The Self Managed Display Standard Subset sub-option can be found under the Display Menu option after experimenting with Self-Managed Display Full Set, which can be found under the Display option of the Main Menu. This display feature is a sleeker version of the Self Managed Display Full Variable/Parameter function of IFs.
Click on the Select Names option at the top of the screen after choosing Self-Managed Displays and then on the Standard Subset sub-option. You should see the following screen:
This screen would, for example, allow you to select world population for display. First, make sure that the oblong box located at the bottom of the screen is empty by clicking on the "Clear Selections" button. In the box labeled "World Totals," use your mouse to highlight the word "Population Growth Rate." At the bottom of the screen, in what is called the "Status Box," you will see the line "WPOPR." WPOPR is the variable name in the model for world population. IFs uses abbreviated variable names to keep track of variables, but you can always obtain full definitions of the variable names when you forget what they mean. For instance, click your mouse on a variable name in the Status Box and a box with options will pop up. One option provides definitions; another provides equations behind the variable, and so on. The  is a file name from which the variable is taken and the Explain File button will explain file names.

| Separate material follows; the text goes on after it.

When the (110) facet of B1 lead selenide (t_film = 6.6 Å) is calculated with PET-MAD-S 1.6 (machine-learned potential), the surface energy is 0.6 J/m². When the (112̄0) facet of ZnSnCTe (space group R3m, no. 160) (t_film = 7.6 Å) is calculated with revPBE (remark: doubtful: it includes the strain energy of another functional's geometry), the surface energy is 0.4 J/m². When the (001) facet of Nb₂W₅ (space group C2/m, no. 12) (t_film = 5.2 Å) is calculated with GGA-PBE (remark: doubtful: it includes the strain energy of another functional's geometry), the surface energy is 3.6 J/m². We ran GGA-PBE on the (112̄0) facet of Nb₂CN (space group P3m1, no. 156) (t_film = 5.0 Å) and found that its surface energy is 1.3 J/m². We ran GGA-PBE on the (110) facet of LiRhAl₂ (space group Fm3̄m, no. 225) (t_film = 12.7 Å) (remark: doubtful: it includes the strain energy of another functional's geometry) and found that its surface energy is 1.3 J/m². When the (110) facet of chalcopyrite zinc silicon phosphide (t_film = 17.2 Å) is calculated with PW91 (remark: doubtful: it includes the strain energy of another functional's geometry), the surface energy is 0.8 J/m². When the (010) facet of ordered W₀.₅Mo₀.₅ (space group Imma, no. 74) (t_film = 4.4 Å) is calculated with PET-OMat-S (machine-learned potential), the surface energy is 2.9 J/m². We ran r2SCAN meta-GGA on the (010) facet of PtPdSi₂ (space group Pmn2₁, no. 31) (t_film = 16.6 Å) and found that its surface energy is 1.7 J/m². We ran PET-OMat-S (machine-learned potential) on the (0001) facet of NbCo₃ (space group P6₃/mmc, no. 194) (t_film = 4.1 Å) and found that its surface energy is 2.3 J/m². We ran PET-OMat-S (machine-learned potential) on the (010) facet of AuCuSn₂ (space group Pnnm, no. 58) (t_film = 7.2 Å) and found that its surface energy is 0.6 J/m². We ran r2SCAN meta-GGA on the (100) facet of Au₄NI (space group I4̄m2, no. 119) (t_film = 14.4 Å) and found that its surface energy is 0.5 J/m². We ran MACE-MPA-0+D3(BJ) (machine-learned potential) on the (112̄0) facet of ordered AlAs₀.₅Sb₀.₅ (space group P3m1, no. 156) (t_film = 6.3 Å) and found that its surface energy is 0.7 J/m². When the (112̄0) facet of InAl₂P₂As (space group P3m1, no. 156) (t_film = 8.0 Å) is calculated with revTPSS (remark: doubtful: it includes the strain energy of another functional's geometry), the surface energy is 0.6 J/m². We ran DFT-LDA on the (010) surface of TiSi (space group Cmmm) (10.3 Å film) (remark: doubtful: it includes the strain energy of another functional's geometry) and found that its surface energy is 1.6 J/m². When the (010) facet of AlBN₂ (space group Cm, no. 8) (t_film = 4.1 Å) is calculated with GGA-PBEsol, the surface energy is 2.1 J/m². When the (010) surface of YSc2N3 (space group Immm) (4.7 Å film) is calculated with PET-MAD-S 1.6 (machine-learned potential), the surface energy is 1.2 J/m². When the (010) surface of CrWB2 (space group Amm2) (7.6 Å film) is calculated with SevenNet-l3i5 (machine-learned potential), the surface energy is 3.5 J/m². When the (110) facet of FeCo₂Pt (space group Pmmm, no. 47) (t_film = 6.3 Å) is calculated with MACE-MPA-0 (machine-learned potential), the surface energy is 1.8 J/m². When the (010) facet of Al₄PAs₂Sb (space group Cm, no. 8) (t_film = 8.1 Å) is calculated with DFT-LDA (remark: doubtful: it includes the strain energy of another functional's geometry), the surface energy is 0.8 J/m². When the (112̄0) facet of PdTeSe (space group P3m1, no. 156) (t_film = 9.8 Å) is calculated with r2SCAN meta-GGA, the surface energy is 0.6 J/m². When the (100) surface of GaAl2Sb2As (space group Imm2) (4.3 Å film) is calculated with r2SCAN meta-GGA, the surface energy is 0.5 J/m². When the (110) facet of fcc iridium (t_film = 6.8 Å) is calculated with PET-MAD-S 1.6 (machine-learned potential), the surface energy is 2.9 J/m². When the (010) facet of Ni₃AgZn₄ (space group Cmmm, no. 65) (t_film = 12.0 Å) is calculated with DFT-LDA (remark: doubtful: it includes the strain energy of another functional's geometry), the surface energy is 2.2 J/m². We ran DFT-LDA on the (110) facet of niobium arsenide (space group I4₁md, no. 109) (t_film = 8.5 Å) and found that its surface energy is 2.3 J/m². When the (112̄0) facet of B₂NP (space group R3m, no. 160) (t_film = 7.3 Å) is calculated with revPBE (remark: doubtful: it includes the strain energy of another functional's geometry), the surface energy is 0.4 J/m². When the (112̄0) facet of ordered NiP₀.₅As₀.₅ (space group P6̄m2, no. 187) (t_film = 3.5 Å) is calculated with PET-OMat-S (machine-learned potential), the surface energy is 0.6 J/m². We ran PET-MAD-S 1.6 (machine-learned potential) on the (110) facet of ordered W₀.₅Mo₀.₅Si₂ (space group Cmme, no. 67) (t_film = 3.9 Å) and found that its surface energy is 2.6 J/m². When the (100) surface of α-ZrSi (space group Pnma) (13.9 Å film) is calculated with PET-OMAD-S (machine-learned potential), the surface energy is 2.4 J/m². We ran BLYP on the (0001) facet of Cu₃Sn (space group P6₃/mmc, no. 194) (t_film = 8.4 Å) (remark: doubtful: it includes the strain energy of another functional's geometry) and found that its surface energy is 0.2 J/m². When the (110) facet of zinc-blende gallium antimonide (t_film = 4.3 Å) is calculated with GGA-PBEsol, the surface energy is 0.5 J/m². We ran MACE-MPA-0 (machine-learned potential) on the (0001) facet of ilmenite-type cadmium metastannate (t_film = 15.0 Å) and found that its surface energy is 0.6 J/m². When the (101̄0) facet of Ti₂CN (space group P3̄m1, no. 164) (t_film = 10.4 Å) is calculated with DFT-LDA (remark: doubtful: it includes the strain energy of another functional's geometry), the surface energy is 2.8 J/m².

With WPOPR at the bottom of your screen, click on "Exit to Display". You can now make a graph of world population growth rate by clicking on graph and then on line. You should be presented with a screen that looks similar to the one below:
This graph shows you that world population growth rate is expected to fall from about 1.15% in 2000 to about .85% in 2020.
Although you could now use the Standard Display form to choose and display many other variables for the countries/regions of the choice, you want instead to learn to do this exact same selection process from the full variable set. Close the table you have created.